Pd model catalysts: Effect of aging environment and lean redispersion

Abstract The performance of automotive three-way catalysts (TWC) deteriorates with time, temperature and aging environment. Engine control methods are needed to minimize the extent of catalyst deactivation and provide an environment capable of partially redispersing noble metal catalyst particles. In this study, palladium-based model powder catalysts on ceria-zirconia or alumina supports were exposed to three different exhaust compositions, lean-only, rich-only and redox, each at 700 °C for 16 h. Catalyst activity was determined by CO oxidation with the water gas shift (WGS) reaction and oxygen storage capacity (OSC) measurements to probe the contact between the noble metal and support at a given state of catalyst deterioration. Lean catalyst treatments at 550 °C and 700 °C were applied to determine the effect on measured Pd size and catalyst activity. The lean-only gas environment was above the PdO decomposition condition, yet showed slightly deteriorated catalyst activity from the fresh state.

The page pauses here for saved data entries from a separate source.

CF5NS2 (P-1), +2% biaxial strain in the (100) plane, other dimensions held / HSE06+D3 (remark: doubtful: two programs disagree under rev-vdW-DF2) / electron band mass: 4.31 m₀
I2Br (No. 5), +1% strain along [100], no Poisson relaxation / r²SCAN+D3(BJ) / electron band mass: 0.79 m₀
AsIn2AlO6 (R3) / r²SCAN-L / electron band mass: 1.40 m₀
CsSrBi (No. 129), at 3 GPa / LDA / electron band mass: 0.16 m₀
Li2Ta2SeTe3 (No. 156), at 2 GPa / HSE06 / electron band mass: 0.40 m₀
BeO (P42/mnm), -2% uniaxial strain along [100] / PBEsol / electron band mass: 0.59 m₀
CdGa4Sb4Se (No. 8) / r²SCAN / electron band mass: 0.03 m₀
TiSnPt2S8 (No. 12), +1.6% strain along [001], no Poisson relaxation / PBEsol / electron band mass: 0.37 m₀
ZrPt2S6 (C2/m) / TASK / electron band mass: 1.31 m₀
silicon diselenide (No. 72), +1.5% [100] uniaxial strain / r²SCAN+D3(BJ) (remark: doubtful: it relaxed to a cell whose proportions differ from the given one's by over 8%) / electron band mass: 0.67 m₀
CaNiF6 (R-3) / SCAN+rVV10 / electron band mass: 4.49 m₀
magnesium metasilicate (No. 14), under biaxial strain of +2% in the (100) plane / PBEsol / electron band mass: 0.42 m₀
Cd2GeSiN4 (No. 121) / r²SCAN / electron band mass: 0.17 m₀
C10H6O6 (No. 15) / r²SCAN+rVV10 / electron band mass: 3.34 m₀
PtZr2S3Se3 (R3) / LDA / electron band mass: 0.66 m₀
LuAgS2 (No. 109), at 6 GPa / r²SCAN / electron band mass: 0.58 m₀
Mg2HgS2Te (No. 8) / WC / electron band mass: 0.16 m₀
potassium hexafluorostannate(IV) (No. 225) / SCAN / electron band mass: 0.70 m₀
C2H8ClN5O (No. 2), -4.5% [001] uniaxial strain / r²SCAN+D3(BJ) (remark: doubtful) / electron band mass: 4.04 m₀
Mg5SeTe4 (No. 82) / GLLB-SC / electron band mass: 0.21 m₀
ZnLuAlTe4 (I-4) / LDA / electron band mass: 0.39 m₀
Sn2PtSe6 (No. 164) / BEEF-vdW (remark: doubtful: the gap is so narrow that the bands may be inverted) / electron band mass: 0.41 m₀
RaP2O6 (No. 162) / r²SCAN / electron band mass: 0.51 m₀
MgCdHg4Se2Te4 (No. 5) / r²SCAN+rVV10 (remark: doubtful) / electron band mass: 0.38 m₀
crystal  space group  case  theory  result
CsKNaUCl6  F-43m  -  OFR2  CBM effective mass 0.51 mₑ
RbCuO2(100)  C2/c  6.4 Å film  DFT-HSE06  calculated minimum direct energy gap 3.384 eV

DFT results

intermetallic NbPt9Zn2 in P4/mmm, neutral vacancy on the Pt sublattice (V_Pt) (site 2 of 4), 24-atom cell, chemical potentials of the pure elements / DFT (r2SCAN) / defect formation energy 1.26 eV
Nb3Se4 (niobium selenide) in P6_3/m, Rh on the Nb site (Rh_Nb), 1 out of 12 / PET-OMat-S (machine-learned potential) / ΔE_sub 1.64 eV
intermetallic NbCo2Al3 in P4/mmm, neutral Nb-on-Al antisite (Nb_Al) (8-fold site), periodic cell with 24 atoms / hybrid DFT (HSE06) / average DOS within approximately ±0.4 eV of the Fermi level 0.395 states/eV per atom
intermetallic Ti2Ni in Fd-3m, vanadium on the Ti site (6-fold site), 1 out of 16 / SevenNet-l3i5 (machine-learned potential) / ΔE_sub 0.36 eV
intermetallic PtPd3In4 in R-3m / DFT (r2SCAN) / average DOS within approximately ±0.4 eV of the Fermi level 0.341 states/eV per atom
TiIrO4 (titanium iridium oxide), (110) slab, thickness ≈ 9 Å, indexed as {100} in the underlying tetragonal cell / TM / average DOS within approximately ±0.2 eV of the Fermi level 0.525 states/eV per atom
intermetallic ZrFeCo4 in F-43m / DFT (PBEsol) / V/N 12.2 Å³/atom
RuWO5 (ruthenium tungsten oxide) in Amm2 / DFT (r2SCAN) / average DOS within approximately ±0.4 eV of the Fermi level 0.237 states/eV per atom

[r²SCAN] BaRh2Ge2 (barium rhodium germanide) (I4/mmm, no. 139): bulk modulus = 71 GPa
[r2SCAN+rVV10] NaCl-type neptunium monotelluride: bulk modulus = 63 GPa [lab value: bulk modulus 62 GPa]
[PBE] Ti2VSi4Sb2 (Cmcm, no. 63): bulk modulus = 122 GPa
[r²SCAN] ZrBeGa (P63/mmc): bulk modulus = 128 GPa
[r²SCAN] Pt6Al2Si (platinum aluminum silicide) (P-62m, no. 189): bulk modulus = 218 GPa
[r2SCAN+rVV10] NpTe2 (neptunium telluride) (P4/nmm, no. 129): bulk modulus = 60 GPa
[r²SCAN] WB3P5 (P63mc, no. 186): bulk modulus = 165 GPa
[r²SCAN] TiCo2Ni (Cmcm): bulk modulus = 183 GPa
[r2SCAN+rVV10] Ba2LaAg5S6 (barium lanthanum silver sulfide) (C2/m, no. 12): bulk modulus = 59 GPa
[PBE] Na2H(OH) (P2/m): bulk modulus = 17 GPa
[r2SCAN+rVV10] Cs2BeSiO4 (Cm, no. 8): bulk modulus = 46 GPa
[r²SCAN] TiTa4 intermetallic (I4/m, no. 87): bulk modulus = 179 GPa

Within DFT (PBEsol), hexagonal Ba₃As₂Bi (No. 189) is found to have a mean atomic volume of 37.9 Å3/atom.

MnRuRhGa (R3m) (at 3 GPa) was studied in DFT (PBEsol), where its mean atomic volume equals 13.0 Å3/atom.

cubic PtSbS (No. 198) (under an applied pressure of 4 GPa) was studied in DFT-LDA, where its mean atomic volume equals 18.7 Å3/atom.

trigonal intermetallic Co₃CuAl₄ (No. 156) was studied in rVV10, where its mean atomic volume equals 13.2 Å3/atom.

orthorhombic intermetallic Zr₂CrMnCo₂ (No. 63) (ε_biax = -3% in the (100) plane) was studied in SevenNet-l3i5 (machine-learned potential), where its mean atomic volume equals 13.8 Å3/atom.

Within MACE-MPA-0 (machine-learned potential), monoclinic intermetallic NiNb₄ (No. 12) is found to have a mean atomic volume of 16.9 Å3/atom.

trigonal GaIn₇Te₃Se₅ (No. 156) (ε_biax = -1.5% in the (0001) plane) was studied in MACE-MPA-0+D3(BJ) (machine-learned potential), where its mean atomic volume equals 30.7 Å3/atom.

Within MACE-MPA-0 (machine-learned potential), tetragonal intermetallic FeIr₂Al₄ (No. 131) is found to have a mean atomic volume of 14.5 Å3/atom.

trigonal intermetallic Ni₂Pd₄Au₃In₃ (No. 156) was studied in PET-OMat-S (machine-learned potential), where its mean atomic volume equals 16.6 Å3/atom.

orthorhombic cesium aluminum telluride CsAlTe₂ (No. 40) was studied in PET-OMAD-S (machine-learned potential), where its mean atomic volume equals 43.9 Å3/atom.

BeSe2 (Pa-3) (at 2 GPa) was studied in PBEsol+D3, where its mean atomic volume equals 16.1 Å3/atom.

Within DFT (r2SCAN), rhombohedral tantalum indium selenide Ta₃In₂Se₆ (No. 155) is found to have a mean atomic volume of 23.9 Å3/atom.

Within r²SCAN+D3(BJ), beta-TeO2 (Pbca) (at 6 GPa) is found to have a mean atomic volume of 13.5 Å3/atom. In experiments on TeO2 (Pbca) at ambient pressure, the volume is 15.36 Å³/atom (diffraction).

Within DFT (r2SCAN), rhombohedral intermetallic W₂CoAl₃ (No. 166) is found to have a mean atomic volume of 13.5 Å3/atom.

tetragonal gold silicide Au₆Si (No. 123) was studied in PET-OMat-S (machine-learned potential), where its mean atomic volume equals 18.1 Å3/atom.

orthorhombic intermetallic Sr₉Cd₄Bi₉ (No. 55) (ε_biax = -1% in the (010) plane) was studied in optB88-vdW, where its mean atomic volume equals 35.7 Å3/atom.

{"compound": "CuF2", "space_group": "#61", "system": "+1% axial strain in the [100] direction", "method": "r²SCAN+D3(BJ)", "V/N [Å³ per atom]": 10.8, "expt.": "unstrained CuF2 (P21/c): volume 11.57 Å³/atom (diffraction)"}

DFT results

Hf5N8Sc3 (space group #166)
functional: r2SCAN meta-GGA
mean atoms-in-molecules (AIM) basin volume for Sc: 8.9 Å3
mean atoms-in-molecules (AIM) basin volume for Hf: 11.0 Å3
mean atoms-in-molecules (AIM) basin volume for N: 12.8 Å3

In2PdZr (space group #63)
functional: r2SCAN meta-GGA
orbital-resolved DOS at EF for Zr 4d (eV⁻¹ per Zr atom): 1.47
orbital-resolved DOS at EF for Pd 4d (eV⁻¹ per Pd atom): 0.31
orbital-resolved DOS at EF for In 5s (eV⁻¹ per In atom): 0.052
orbital-resolved DOS at EF for In 5p (eV⁻¹ per In atom): 0.22

Y5Pt2Au2 (space group Cmce)
functional: r2SCAN meta-GGA
closest Pt–Pt contact distance: 2.78 Å
nearest-neighbour bond length d(Y–Pt): 2.94 Å
nearest-neighbour bond length d(Y–Au): 2.98 Å

Mo3V3W (space group #11)
functional: r2SCAN meta-GGA
unscreened intraband plasma energy: 5.82 eV
minimum Drude plasma frequency over polarization directions: 5.53 eV
first (lowest) plasmon energy: 11.07 eV
−ε1/ε2 at 633 nm: 0.10
solar-weighted absorptance of an optically thick sample: 34 %
visible light transmittance of a 10 nm film: 15 %

Cl8H2LiPu (space group #2)
functional: r²SCAN+rVV10
mean atoms-in-molecules (AIM) basin volume for Li: 3.6 Å3
mean atoms-in-molecules (AIM) basin volume for Pu: 16.5 Å3
mean atoms-in-molecules (AIM) basin volume for H: 4.1 Å3
mean atoms-in-molecules (AIM) basin volume for Cl: 31.1 Å3

calcium hydrogen difluoride (space group #70)
functional: r2SCAN meta-GGA
Bader partial charge averaged over Ca sites: 1.72 e
Bader partial charge averaged over H sites: 0.74 e
Bader partial charge averaged over F sites: -0.80 e

Ba3Sr3PuO8 (space group R-3m)
functional: r2SCAN meta-GGA
local magnetic moment on Pu: 3.57 μ_B

ordered W0.25Mo0.75Te0.5Se0.5S (space group #156)
functional: r²SCAN+rVV10
n(W 5d) per atom summed over filled states: 4.9
DOS-weighted average of E − EF over occupied W 5d states: -4.41 eV
n(Mo 4d) per atom summed over filled states: 5.3
DOS-weighted average of E − EF over occupied Mo 4d states: -3.43 eV
n(Te 5s) per atom summed over filled states: 1.8
DOS-weighted average of E − EF over occupied Te 5s states: -11.63 eV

First-principles data

compound & space group & functional & bulk modulus [GPa] \\
\hline
Hf2SnO5 & P-1 & r2SCAN meta-GGA & 90 \\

## BaAg12 [I4/mmm, No. 139]
r²SCAN results
absorption of a small sphere in water (400 to 700 nm): 40 μm²/μm³
absorption of a small sphere in water (700 to 1350 nm): 2.4 μm²/μm³

## La3NiAu3 [Imm2, No. 44]
r²SCAN results
absorption of a small sphere in water (400 to 700 nm): 24 μm²/μm³
absorption of a small sphere in water (700 to 1350 nm): 5.7 μm²/μm³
First-principles data

[r2SCAN+rVV10 with PBEsol's Born charges and ε∞] Be-alloyed rock-salt MgO containing 1 Be in place of Mg per 16 formula units, (111) film clamped to the lattice of NbN, space group Cm, pseudocubic axes a ≤ b ≤ c, single domain at 0 K and fixed strain (remark: not checked against measurements; r2SCAN+rVV10 misses the rise in permittivity seen in real (Be,Mg)O films): relative permittivity normal to the film between −1 and +1 MV/cm = 12.3, induced polarization along the film normal at E = 1 MV/cm = 1.00 μC/cm2, dielectric energy storage density under a field of 1 MV/cm perpendicular to the film = 0.50 J/cm³
[DFT (LDA)] Ca-doped Sr3Ti2O7 (Ruddlesden-Popper phase, 4 Sr replaced per 2 formula units), lowest arrangement found, stress-free, space group Cmc21, the ideal Ruddlesden-Popper cell's axes a ≤ b, single domain at 0 K and fixed strain (remark: the same calculation in r2SCAN+rVV10 missed its lab check; the cell is polar, so this may be a frozen ferroelectric's response): large-signal εr (E ∥ b, ±1 MV/cm) = 75.9, induced polarisation along the b axis at 1 MV/cm, in the stiffer sense = 5.40 μC/cm2, charged energy density for a b-axis field of 1 MV/cm with the dielectrically stiffer polarity = 2.57 J/cm³, b-axis polarisation at 1 MV/cm relative to zero field (softer sense) = 7.86 μC/cm2, ESD at 1 MV/cm along b (softer bias polarity) = 4.22 J/cm³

The rich-only and redox gas environments significantly deteriorated catalytic activity through a combination of metal oxidation state effects and support/additive interactions, both with various degrees of reversibility depending on lean treatment time and temperature. The insight gained from this work could be used to develop engine control and after treatment design strategies to track (or infer) the aging process on the vehicle, avoid severe aging modes and actively intervene at various points to regenerate the catalyst.